The task = Would you please retype, exactly, the lines of the listing below between the line with "4. rhombohedral GeMoTe3" and the line with "8. rhombohedral BaMoF6", inclusive?

Material supplied =
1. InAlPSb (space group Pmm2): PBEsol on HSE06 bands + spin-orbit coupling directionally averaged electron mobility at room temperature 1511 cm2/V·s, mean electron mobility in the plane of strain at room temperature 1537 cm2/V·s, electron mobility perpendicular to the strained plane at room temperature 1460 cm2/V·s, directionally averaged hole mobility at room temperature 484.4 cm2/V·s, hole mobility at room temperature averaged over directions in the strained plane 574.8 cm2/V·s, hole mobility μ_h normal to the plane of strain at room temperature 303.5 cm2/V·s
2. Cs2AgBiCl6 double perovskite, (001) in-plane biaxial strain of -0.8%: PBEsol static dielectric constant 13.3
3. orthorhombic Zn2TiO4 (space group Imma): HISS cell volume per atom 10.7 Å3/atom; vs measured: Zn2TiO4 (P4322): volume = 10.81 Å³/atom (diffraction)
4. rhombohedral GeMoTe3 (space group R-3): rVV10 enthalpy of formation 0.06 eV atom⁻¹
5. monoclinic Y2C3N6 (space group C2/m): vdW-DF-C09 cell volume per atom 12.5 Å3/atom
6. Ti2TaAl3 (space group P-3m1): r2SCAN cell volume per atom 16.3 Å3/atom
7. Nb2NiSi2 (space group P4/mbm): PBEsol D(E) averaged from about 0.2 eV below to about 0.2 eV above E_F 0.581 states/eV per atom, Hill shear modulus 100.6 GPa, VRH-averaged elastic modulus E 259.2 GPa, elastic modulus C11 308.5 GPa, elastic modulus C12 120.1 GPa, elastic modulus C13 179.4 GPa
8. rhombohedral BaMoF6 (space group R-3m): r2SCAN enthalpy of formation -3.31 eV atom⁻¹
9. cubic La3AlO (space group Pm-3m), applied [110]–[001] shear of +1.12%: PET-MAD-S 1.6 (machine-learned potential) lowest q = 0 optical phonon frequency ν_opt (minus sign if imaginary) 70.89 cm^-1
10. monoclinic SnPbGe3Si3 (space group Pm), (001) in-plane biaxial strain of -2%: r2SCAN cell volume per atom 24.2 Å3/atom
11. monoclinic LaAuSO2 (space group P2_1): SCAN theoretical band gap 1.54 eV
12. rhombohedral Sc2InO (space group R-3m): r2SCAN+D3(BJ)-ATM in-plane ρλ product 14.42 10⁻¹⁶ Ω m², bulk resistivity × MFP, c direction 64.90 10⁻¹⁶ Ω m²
---
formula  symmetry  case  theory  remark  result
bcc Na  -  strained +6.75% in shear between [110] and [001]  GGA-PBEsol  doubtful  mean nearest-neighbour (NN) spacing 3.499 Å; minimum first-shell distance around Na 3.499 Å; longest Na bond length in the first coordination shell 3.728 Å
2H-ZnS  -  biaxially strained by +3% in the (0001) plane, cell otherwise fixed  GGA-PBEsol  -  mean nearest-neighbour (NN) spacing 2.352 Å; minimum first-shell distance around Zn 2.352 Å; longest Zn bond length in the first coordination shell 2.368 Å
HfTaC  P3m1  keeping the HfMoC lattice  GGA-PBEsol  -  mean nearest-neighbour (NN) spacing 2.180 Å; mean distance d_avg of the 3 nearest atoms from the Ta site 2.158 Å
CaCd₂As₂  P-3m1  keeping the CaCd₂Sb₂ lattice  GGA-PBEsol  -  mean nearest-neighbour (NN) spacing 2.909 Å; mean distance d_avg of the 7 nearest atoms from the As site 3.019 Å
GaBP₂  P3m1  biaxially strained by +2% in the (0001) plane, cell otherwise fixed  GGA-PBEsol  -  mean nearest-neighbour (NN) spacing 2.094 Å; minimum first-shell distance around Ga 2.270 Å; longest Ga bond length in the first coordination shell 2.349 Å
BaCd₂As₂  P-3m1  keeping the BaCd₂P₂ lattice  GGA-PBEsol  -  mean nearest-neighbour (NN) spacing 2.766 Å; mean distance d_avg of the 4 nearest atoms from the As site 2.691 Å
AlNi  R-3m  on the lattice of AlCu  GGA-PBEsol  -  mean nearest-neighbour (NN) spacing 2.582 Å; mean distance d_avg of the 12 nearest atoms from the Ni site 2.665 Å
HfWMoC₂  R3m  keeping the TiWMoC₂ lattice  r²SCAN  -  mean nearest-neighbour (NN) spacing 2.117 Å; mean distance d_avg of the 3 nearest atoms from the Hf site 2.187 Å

Solution to this problem =
4. rhombohedral GeMoTe3 (space group R-3): rVV10 enthalpy of formation 0.06 eV atom⁻¹
5. monoclinic Y2C3N6 (space group C2/m): vdW-DF-C09 cell volume per atom 12.5 Å3/atom
6. Ti2TaAl3 (space group P-3m1): r2SCAN cell volume per atom 16.3 Å3/atom
7. Nb2NiSi2 (space group P4/mbm): PBEsol D(E) averaged from about 0.2 eV below to about 0.2 eV above E_F 0.581 states/eV per atom, Hill shear modulus 100.6 GPa, VRH-averaged elastic modulus E 259.2 GPa, elastic modulus C11 308.5 GPa, elastic modulus C12 120.1 GPa, elastic modulus C13 179.4 GPa
8. rhombohedral BaMoF6 (space group R-3m): r2SCAN enthalpy of formation -3.31 eV atom⁻¹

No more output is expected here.